Few Gray Mirror readers will forget this memorable line.
My whole life up until this point I thought I was going to be a mathematician no matter what. But at some point, the rot and decay become too much to bear and you have to reevaluate everything, burn it all, and start fresh. This is the onerous task I'm dealing with here.
Rumor has it that the Bronze Age Pervert, too, once dabbled in mathematics. Some even say it was nothing less than category theory that first made this man dream of the revolt of vitalism, the return of the spirit of the Bronze Age, and the destruction of the cities in fire—but who can know?
You also dropped out of your PhD at a similar age, way before it was the cool thing to do.
Well, I mean, I was like, 20. Also computer science is a little different. I was always a math kid, and then I was 13 and I realized that differential equations are hard, which meant I was not going to be a mathematician. So I had to do something gay, right?
I'm wondering if you have any tales and life lessons you can pass on from that period of your life, after you quit academia and before you became the world's leading critical race theorist.
I have a million! (I am not the world’s leading critical race theorist—that would be a Siberian shaman known only as “Hakan”—from whom I have learned but little.) I would tell them all here, but I just told a bunch to some doofus who is writing a book. I kind of like him and it might cut in on his sales, don’t you think?
Is there stuff that went well that you should've done earlier? On the flip side, did you make any mistakes of youth that were costly in terms of time, energy, and power?
I made nothing but mistakes. I made so many mistakes it would freeze your bones. I took the wrong jobs, had the wrong friends, said the wrong things, and dated the wrong women. And it took especially hard work not to be an early Google employee or at least just Bitcoin whale—but I was up to that task.
Every regime change comes with a new elite class, a la Pareto. Eventually, the gods will decide that enough is enough and give /ourguy/s a chance to rule. What should a young man be doing now so that he is ready to jump into the patrician class and rule when the opportunity presents itself?
He should be doing more or less the same thing he should be doing if the gods do not so decide, or if there be no gods at all: succeeding.
Right now, I've been focusing on moneymaxxing and gymcelling.

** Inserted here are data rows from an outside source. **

Relaxed point defects in CdZnS2 (P-4m2)

Each is one defect in a periodic cell, named by the atoms that it adds and removes. Nearby atoms may have rearranged, and its site needn't be the most stable one. Unless it was free, the lattice is the bulk crystal's, which may come from another functional.

One Zn vacancy (Cd16S32Zn15), relaxed in r2SCAN+rVV10:
63
Lattice="0 0 -11.3729 -7.8724 7.8724 -5.6865 15.7449 0 11.3729" pbc="T T T"
Zn -5.904 5.941 -14.122
Cd -3.924 3.972 -11.413
Cd 0.001 7.826 -11.325
S 0.914 1.968 -9.93
S -3.922 5.891 -9.819
S -0.001 5.866 -9.778
Zn -1.986 5.923 -8.539
Zn 1.968 5.867 -8.435
S -5.904 7.82 -7.393
S 1.968 0.017 -7.293
S 1.968 3.919 -7.293
S -1.955 3.954 -7.227
Cd 0.112 0.006 -5.707
Cd 3.824 0.006 -5.707
Cd 0.112 3.93 -5.707
Cd 3.824 3.93 -5.707
Cd -0.012 7.836 -5.726
Cd 3.948 7.836 -5.726
Cd -3.937 3.982 -5.639
Cd 7.873 3.982 -5.639
S -0.019 1.968 -4.135
S 3.955 1.968 -4.135
S 7.858 1.968 -4.118
S -3.936 5.943 -4.092
S -0.015 5.917 -4.133
S 3.951 5.917 -4.133
S 7.872 5.943 -4.092
Zn 1.968 1.968 -2.9
Zn 9.841 1.968 -2.866
Zn -1.95 5.886 -2.852
Zn 5.887 5.886 -2.852
Zn 1.968 5.97 -2.9
Zn -1.951 1.968 -2.838
Zn 5.887 1.968 -2.838
S 1.968 3.989 -1.706
S 9.841 0.03 -1.578
S 9.841 3.906 -1.578
S 5.847 0.013 -1.533
S -1.911 3.924 -1.533
S 5.847 3.924 -1.533
S -1.981 7.854 -1.541
S 5.918 7.854 -1.541
Cd 0.119 0.027 -0.014
Cd 3.818 0.027 -0.014
Cd 0.119 3.909 -0.014
Cd 3.818 3.909 -0.014
Cd 7.861 3.972 -0.04
Cd 3.935 7.826 0.047
S 3.023 1.968 1.443
S 7.896 1.968 1.529
S 11.785 1.968 1.529
S 3.937 5.866 1.595
S 7.858 5.891 1.554
Zn 9.841 5.838 2.786
Zn 5.922 5.923 2.834
Zn 9.841 1.968 2.852
Zn 6.342 1.968 3.18
Zn 13.339 1.968 3.18
S 9.841 0.016 4.137
S 9.841 3.92 4.137
S 5.891 3.954 4.146
S 11.823 1.968 7.255
S 13.834 0.013 9.84
Relaxed structures: P63/mmc MoTe2(0001) on Fm-3m ZrO2(111)

1 cell of MoTe2(0001) on 1 of ZrO2(111), with [2-1-10] along [10-1]; the film is strained by +1.3% and +1.3% in the plane and −0.9% along its normal. The learned potential PET-MAD placed the film on the substrate, for up to three pairs of terminations. DFT then relaxed up to 6 Å on each side of the interface, with the rest of the substrate held and the rest of the film rigid, and the same atoms of each slab alone.

The strained slab of P63/mmc MoTe2(0001) alone (4 Mo and 8 Te atoms), relaxed in r2SCAN+rVV10:
12
Lattice="3.5926 0 0 -1.7963 3.1113 0 0 0 38.4" pbc="T T F"
Te -0.004 0.008 6.928
Mo -0.004 2.084 8.705
Te -0.003 0.009 10.483
Te -0.009 2.085 13.882
Mo 3.583 0.01 15.664
Te -0.01 2.084 17.444
Te 3.583 0.013 20.941
Mo -0.009 2.087 22.722
Te 3.583 0.013 24.503
Te -0.013 2.09 27.919
Mo 3.578 0.015 29.696
Te -0.013 2.088 31.472

Relaxed structures: AlBiSe

Sheets with different numbers of (100) layers were taken from layered AlBiSe, stacked as in the bulk. Indices refer to the conventional cell of the ordered crystal (P21/m). Each sheet stands free in vacuum, and its atoms and in-plane lattice relaxed.

AlBiSe (P21/m), relaxed in rVV10 (our DFT code):
{"group": "P2_1/m", "cell": {"a": 6.203, "b": 4.049, "c": 7.637, "beta": 106.55}, "sites": [["Al", "2e", 0.1268, 0.75, 0.6701], ["Bi", "2e", 0.1928, 0.75, 0.0442], ["Se", "2e", 0.2659, 0.25, 0.5365]]}

A sheet of AlBiSe (P21/m), 1 layer, relaxed in HSE06+D3 (VASP):
6
Lattice="3.9623 0 0 0 7.5447 0 0 0 16.162" pbc="T T F"
Se 2.972 3.921 6.508
Bi 0.991 0.017 6.972
Al 0.991 2.698 7.384
Al 2.972 4.847 8.778
Bi 2.972 7.528 9.19
Se 0.991 3.624 9.654

A sheet of AlBiSe (P21/m), 1 layer, relaxed in rVV10 (our DFT code):
6
Lattice="4.0248 0 0 0 7.6111 0 0 0 16.162" pbc="T T F"
Se 3.019 4.006 6.485
Bi 1.006 0.002 6.944
Al 1.006 2.733 7.333
Al 3.019 4.878 8.829
Bi 3.019 7.609 9.218
Se 1.006 3.605 9.677

A sheet of AlBiSe (P21/m), 1 layer, relaxed in r2SCAN+D3(BJ) (our DFT code):
6
Lattice="3.9715 0 0 0 7.5218 0 0 0 16.162" pbc="T T F"
Se 2.979 3.917 6.506
Bi 0.993 0.01 6.968
Al 0.993 2.694 7.376
Al 2.979 4.828 8.786
Bi 2.979 7.511 9.194
Se 0.993 3.605 9.656

A sheet of AlBiSe (P21/m), 2 layers, relaxed in HSE06+D3 (VASP):
12
Lattice="3.9656 0 0 0 7.5362 0 0 0 22.1107" pbc="T T F"
Se 2.974 3.858 6.385
Bi 0.991 7.484 6.893
Al 0.991 2.637 7.26
Al 2.974 4.779 8.661
Bi 2.974 7.455 9.113
Se 0.991 3.558 9.523
Se 2.974 2.232 12.588
Bi 0.991 5.871 12.998
Al 0.991 1.011 13.449
Al 2.974 3.152 14.851
Bi 2.974 5.842 15.217
Se 0.991 1.931 15.726

A sheet of AlBiSe (P21/m), 2 layers, relaxed in rVV10 (our DFT code):
12
Lattice="4.0373 0 0 0 7.6142 0 0 0 22.1107" pbc="T T F"
Se 3.028 3.98 6.448
Bi 1.009 7.575 6.987
Al 1.009 2.707 7.293
Al 3.028 4.852 8.798
Bi 3.028 7.575 9.27
Se 1.009 3.582 9.626
Se 3.028 2.268 12.485
Bi 1.009 5.889 12.841
Al 1.009 0.998 13.313
Al 3.028 3.142 14.818
Bi 3.028 5.889 15.124
Se 1.009 1.87 15.663

A sheet of AlBiSe (P21/m), 2 layers, relaxed in r2SCAN+D3(BJ) (our DFT code):
12
Lattice="3.9763 0 0 0 7.5042 0 0 0 22.1107" pbc="T T F"
Se 2.982 3.857 6.451
Bi 0.994 7.442 6.973
Al 0.994 2.634 7.313
Al 2.982 4.758 8.742
Bi 2.982 7.435 9.205
Se 0.994 3.533 9.587
Se 2.982 2.232 12.524
Bi 0.994 5.834 12.906
Al 0.994 1.007 13.369
Al 2.982 3.131 14.798
Bi 2.982 5.827 15.137
Se 0.994 1.908 15.66

Relaxed structures from a DFT study of the aqueous cleavage of the Ge-O bond of GeH2(SiH3)-OH (a cluster model of SiGe) by HF2⁻; 3 further explicit waters

They can include metastable forms and fragments. Learned potentials proposed many of the starting structures.

The reactants' complex (2 F, 1 Ge, 13 H, 4 O and 1 Si atoms, charge -1, singlet), relaxed in B3LYP-D4 in a continuum of water:
21
pbc="F F F"
Si 1.458 0.213 2.247
Ge -0.599 1.42 2.019
O -1.368 1.069 0.398
F 0.194 -2.523 -0.437
F -1.846 -1.5 -0.209
O 1.878 -0.791 -1.649
O 0.071 1.327 -1.935
O -2 -0.448 -2.761
H 1.201 -1.248 2.253
H 2.376 0.543 1.127
H 2.104 0.595 3.531
H -1.631 1.051 3.107
H -0.403 2.946 1.972
H -0.774 -2.047 -0.317
H -1.566 0.111 0.265
H 0.757 0.626 -1.844
H 2.569 -0.56 -1.01
H -0.391 1.325 -1.063
H -1.292 0.22 -2.629
H 1.308 -1.444 -1.181
H -2.046 -0.887 -1.885

The products' complex (2 F, 1 Ge, 13 H, 4 O and 1 Si atoms, charge -1, singlet), relaxed in B3LYP-D4 in a continuum of water:
21
pbc="F F F"
Si -1.208 -0.284 1.124
Ge -0.854 0.767 -0.992
O -1.769 -3.174 -1.411
F -1.429 2.526 -0.342
F -0.167 -1.081 -1.717
O 0.751 3.257 1.154
O 2.267 0.874 1.25
O 2.272 -1.11 -0.683
H -1.141 0.707 2.228
H -0.213 -1.355 1.374
H -2.564 -0.897 1.134
H -1.956 0.718 -2.06
H 0.504 1.328 -1.43
H 1.246 2.409 1.148
H -1.18 -2.391 -1.536
H -0.062 3.069 0.638
H -2.629 -2.796 -1.174
H 2.095 0.419 2.088
H 2.242 0.161 0.565
H 1.371 -1.174 -1.089
H 2.424 -1.973 -0.269

An intermediate (2 F, 1 Ge, 13 H, 4 O and 1 Si atoms, charge -1, singlet), relaxed in B3LYP-D4 in a continuum of water:
21
pbc="F F F"
Si 1.143 1.581 0.28
Ge 1.817 0.047 -1.423
O 0.421 -1.54 -0.338
F -2.071 -0.94 -0.586
F 2.954 1.205 -2.391
O -1.964 1.01 -2.306
O -2.189 -0.49 1.951
O 0.3 -1.529 2.447
H 1.599 2.953 -0.062
H -0.33 1.583 0.438
H 1.762 1.183 1.571
H 2.888 -1.005 -1.106
H 0.881 -0.282 -2.593
H -0.549 -1.323 -0.472
H 0.522 -1.586 0.641
H -2.004 0.266 -1.644
H -1.058 0.976 -2.649
H -2.209 0.47 2.078
H -2.187 -0.623 0.957
H -0.594 -1.108 2.368
H 0.865 -0.847 2.84

An intermediate (2 F, 1 Ge, 13 H, 4 O and 1 Si atoms, charge -1, singlet), relaxed in B3LYP-D4 in a continuum of water:
21
pbc="F F F"
Si -0.51 -0.401 1.922
Ge -0.227 -1.359 -0.245
O -1.902 -0.418 -1.046
F -2.246 -0.773 -3.36
F 1.508 -2.165 0.445
O -1.022 2.136 -0.677
O 1.795 2.176 -0.451
O 3.18 -0.124 0.452
H -1.825 0.278 2.061
H 0.565 0.586 2.193
H -0.425 -1.475 2.946
H 0.574 -0.68 -1.361
H -0.779 -2.762 -0.541
H -2.721 -0.631 -0.572
H -2.099 -0.62 -2.304
H -1.432 1.245 -0.817
H -1.466 2.497 0.104
H 0.822 2.052 -0.479
H 2.176 1.332 -0.124
H 2.595 -0.924 0.482
H 3.439 0.029 1.373

Relaxed surfaces of Zr12O23 (P1)

Miller indices refer to the conventional cell with roughly a = 7.3 Å, b = 7.5 Å, c = 8.6 Å, alpha = 87.0°, beta = 94.8°, gamma = 114.6°. A slab's termination, or an adsorbate's site, needn't be the most stable one. Unless it was free, the lattice is the bulk crystal's, which may come from another functional.

A (010) slab (46 O and 24 Zr atoms), relaxed in r2SCAN with the first 30 atoms held:
70
Lattice="7.3454 0 0 0.7073 8.516 0 0 0 29.1933" pbc="T T F"
O 7.449 4.95 11.945
O 3.355 0.643 11.976
O 6.042 7.557 12.033
Zr 0.68 7.01 12.112
O 1.329 2.756 12.413
O 4.59 5.204 12.651
Zr 5.262 0.99 12.973
O 7.242 0.412 13.099
O 2.586 7.331 13.095
O 5.867 3.065 13.195
Zr 1.831 1.049 13.448
Zr 0.394 4.045 13.899
O 3.701 2.044 14.194
O 2.316 4.669 14.28
O 7.65 6.204 14.265
Zr 4.318 4.107 14.376
O 5.661 8.41 14.673
O 0.869 2.314 14.928
Zr 2.252 6.584 15.217
O 4.245 6.039 15.327
O 2.134 0.143 15.402
Zr 6.152 6.674 15.682
Zr 4.01 1.147 16.153
O 0.699 7.665 16.449
O 5.941 1.766 16.513
O 3.97 3.374 16.48
Zr 0.58 1.208 16.634
O 1.973 5.506 16.937
O 5.178 7.937 17.194
O 0.503 3.164 17.562
O 3.636 6.474 7.698
O 0.696 0.309 7.924
O 7.348 6.414 8.297
Zr 5.366 6.96 8.55
O 5.148 0.559 8.687
Zr 1.881 7.084 8.676
Zr 7.154 1.307 9.376
O 1.823 2.028 9.663
O 7.107 3.447 9.791
O 3.801 7.903 9.789
Zr 3.722 1.347 10.008
O 5.205 5.742 10.159
O 0.997 8.191 10.44
O 3.679 3.417 10.587
Zr 1.602 3.845 10.72
O 2.186 5.897 10.694
O 5.59 1.751 10.965
Zr 5.598 3.956 11.166
Zr 4.098 6.895 11.613
Zr 5.868 3.692 17.519
O 2.506 1.552 17.645
O 6.443 5.723 17.569
Zr 2.457 3.814 17.995
Zr 0.957 6.757 18.413
O 0.25 0.455 18.656
O 4.361 4.775 18.864
Zr 4.92 6.846 18.866
O 2.865 7.303 18.979
O 5.476 2.432 19.144
O 1.36 4.985 19.437
Zr 2.118 0.84 19.625
O 6.774 7.227 19.765
O 2.684 2.846 19.915
O 4.006 0.126 19.979
Zr 6.04 0.812 20.219
Zr 4.705 3.544 20.828
Zr 0.968 3.681 20.933
O 0.663 1.547 20.952
O 6.436 4.396 21.202
O 5.196 1.877 21.674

I would add bookmaxxing and sarging. If you’re still on campus you can combine them by chatting up freshman girls in the library, like a creep. Just use your old ID card. You may ace the Putnam, but you are not yet worthy until you have made a girl moan.
Is this enough to become worthy? It seems to me like the above is the most efficient route for a young reactionary to gain a modicum of power. What would you do in my situation to go from literally 0 power to something non-negligible?
Go to law school?
But only a top school of course. In any top-tier institution you’ll find /ourguys/ are there—the closer to the top, the more of them there are. You’ll have to practice ketman, of course—but if you can ace the Putnam…
The next regime is always made of parts of the old regime. But it is never made of the dregs of the old regime—but of its most successful parts. While there are plenty of ways to succeed, it is simply a cope to suggest that any prospective regime change would obviate the need to succeed in the present regime. Statusmax, Abdullah!
I dropped out of a top-tier science PhD program 20 years ago because I found it intolerable then. Though it wasn't until recently that Curtis here pegged exactly why it bugged the crap out of me at a visceral level. They weren't doing science, they were doing bureaucracy with a veneer of science. I was still young and foolish at the time, refusing to think that such purity should be allowed to be corrupted. 20 years later, I have not embraced the bureaucracy, but I know how to manipulate it to my ends. As far as I can tell, that's as good as it gets.
If you’re thinking about pursuing power and you have a math background, crypto seems like the very obvious answer.
Power is the capacity to affect change on the world. One of the most effective ways to do this is with money. It might make sense to master one or more of these micro-economies. It’s about to be a game changer.